More than 13 year in IT. CTO, engineer, an expert in data management platforms, highly loaded systems and systems integration, Sergey also has a significant experience in investment banking (Troika Dialog/Sberbank CIB). In CleverDATA he is in charge of technological vision and development of 1DMP and 1DMC products. Periodically can be met at professional conferences as a speaker on the mentioned topics.
Lie to Me… or Demystifying Spark Accumulators
Nowadays the techniques to optimize the processing speed of your data pipelines are pretty well-known and understood. Here are a few of them:
1) Scaling your servers either vertically or horizontally by adding more servers, more RAM, more CPUs, more GPUs, more LAN bandwidth aka “brute force”.
2) Reading only the data you actually have to minimizing disk IO, e.g.
– laying out the data according to your data access patterns using sharding, partitioning, bucketing, etc.

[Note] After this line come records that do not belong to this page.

According to PBE, a (11-20) slab of 6R-CaSi2 (5.8 Å thick film) has a work function of 3.62 eV.
At the PBEsol level, a neutral arsenic-site vacancy (next to 1 Al and 3 In) in In3GaAlAs5 (Cm, no. 8) (relative to the pure elements, supercell of 30 atoms) (remark: doubtful) shows an E_form of 2.20 eV.
At the rev-vdW-DF2 level, an atomically thin sheet of TiSeTe (P3m1, no. 156) (layer count 5) shows an electronic density of states near the Fermi level (within about 0.2 eV) of 0.384 states/eV per atom.
At the PBEsol level, a (11-20) slab of MnZnSe2 (P3m1, no. 156) (6.1 Å thick film) shows a net magnetization of 1.25 μ_B/atom.
At the PBE level, the (11-20) surface of InGaNAs (R3m) (7.4 Å film) shows an E_surf of -0.10 J m⁻².
At the SevenNet-l3i5 (machine-learned potential) level, CoAgAs2 (P-3m1, no. 164) shows an arithmetic mean of the Voigt and Reuss shear moduli of 16.07 GPa, a polycrystalline Young's modulus (Hill) of 45.74 GPa, a single-crystal elastic constant C11 of 140.0 GPa, a single-crystal elastic constant C12 of 115.1 GPa, a single-crystal elastic constant C13 of 50.10 GPa and a single-crystal elastic constant C33 of 179.4 GPa.
At the PET-OMat-S (machine-learned potential) level, CaMgCo4S8 (F-43m) shows a bulk modulus K of 88 GPa.
At the PBEsol level, the (001) surface of CdBiS2Cl (Pnma) (18.8 Å film) shows an avg. NN distance r_NN of 2.571 Å, a slab thickness between the outermost nuclei of 17.32 Å and a shortest nearest-neighbor distance of 2.459 Å.
According to MEAM (force field), the (001) surface of CoCu3 (C2/c) (3.5 Å film) has an E_surf of 1.46 J m⁻².
According to HSE06@PBE, a (11-20) slab of CsKBr2 (P-3m1, no. 164) (7.1 Å thick film) has a CBM depth below vacuum of 1.35 eV.
At the vdW-DF-cx level, a (111) slab of antifluorite K2S (8.3 Å thick film) shows a CBM depth below vacuum of 0.34 eV.
As measured, bulk PbS0.5Se0.5 (alloy, Fm-3m) has a band gap of 0.33 eV (300 K). At the HSE06 level, a (110) slab of Pb2SSe (P4mm, no. 99) (15.3 Å thick film) shows a theoretical VBM–CBM gap of 1.14 eV.
At the HSE06 level, an atomically thin sheet of InOCl (Pmmn, no. 59) (layer count 2) shows an E_vac − E_VBM of 8.72 eV.
At the PET-OMat-S (machine-learned potential) level, a neutral gallium-site vacancy (site 2 of 2) in In2Ga2AlN5 (R3m, no. 160) (relative to the pure elements, supercell of 40 atoms) shows an E_form of 4.25 eV.
At the r2SCAN level, a thin (100)-oriented layer of Ti2BC (~9 Å thick, indexed on the ordered crystal's axes) shows an electronic density of states near the Fermi level (within about 0.2 eV) of 0.332 states/eV per atom.
In experiments on GaAs (F-43m), the volume is 22.59 Å³/atom (diffraction). At the PET-OMat-S (machine-learned potential) level, cubic GaAs shows a volume per atom of 23.8 Å3/atom.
DFT results

When Mg_Fe in Rb₃FeO₃ (C2/m) (1/6 substitution) is calculated with HSE, the substitution energy E_sub is 0.47 eV.
We ran MS1 on Sb_Sn (site 2 of 2) in K₃AuSn₄ (Pmmn) (1/16 substitution) (remark: doubtful: it includes the strain energy of another functional's geometry) and found that its substitution energy E_sub is 0.03 eV.
When Ti_Sn (site 2 of 2) in NbMoSn₂S₈ (Pmm2) (1/4 substitution) is calculated with r2SCAN+SOC (remark: doubtful: it includes the strain energy of another functional's geometry), the substitution energy E_sub is -3.48 eV.
When Co_Ta in Zn₃Ta₂O₈ (C2/c) (1/4 substitution) is calculated with r2SCAN+rVV10 (remark: doubtful: it includes the strain energy of another functional's geometry), the substitution energy E_sub is 8.83 eV.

Simulation summary

With HSE06+D3(BJ), we obtain for a two-dimensional structure of PtSSe in #164 (layer number N = 1) (remark: doubtful: this k-mesh is coarse for a metal) a conduction band minimum below the vacuum level of 4.67 eV.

Nb₂Ru₃Al (P4/mmm, tetragonal) | MS0 | DOS near E_F (about ±0.2 eV): 0.667 states/eV per atom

– using columnar data formats, such as Parquet and ORC to prevent reading the entire rows if you don’t have to
3) Minimizing the network IO
– preventing unnecessary shuffles by co-partitioning your datasets in advance.
From this talk you will learn a thing or two about Spark accumulators and how to use them as a side-effect during execution time of your data processing pipelines (speeding up your jobs correspondingly) updating them just once, although Spark documentation states that it is possible in actions only (and we will check whether it is always true … or maybe not).
Date: October 11, 2018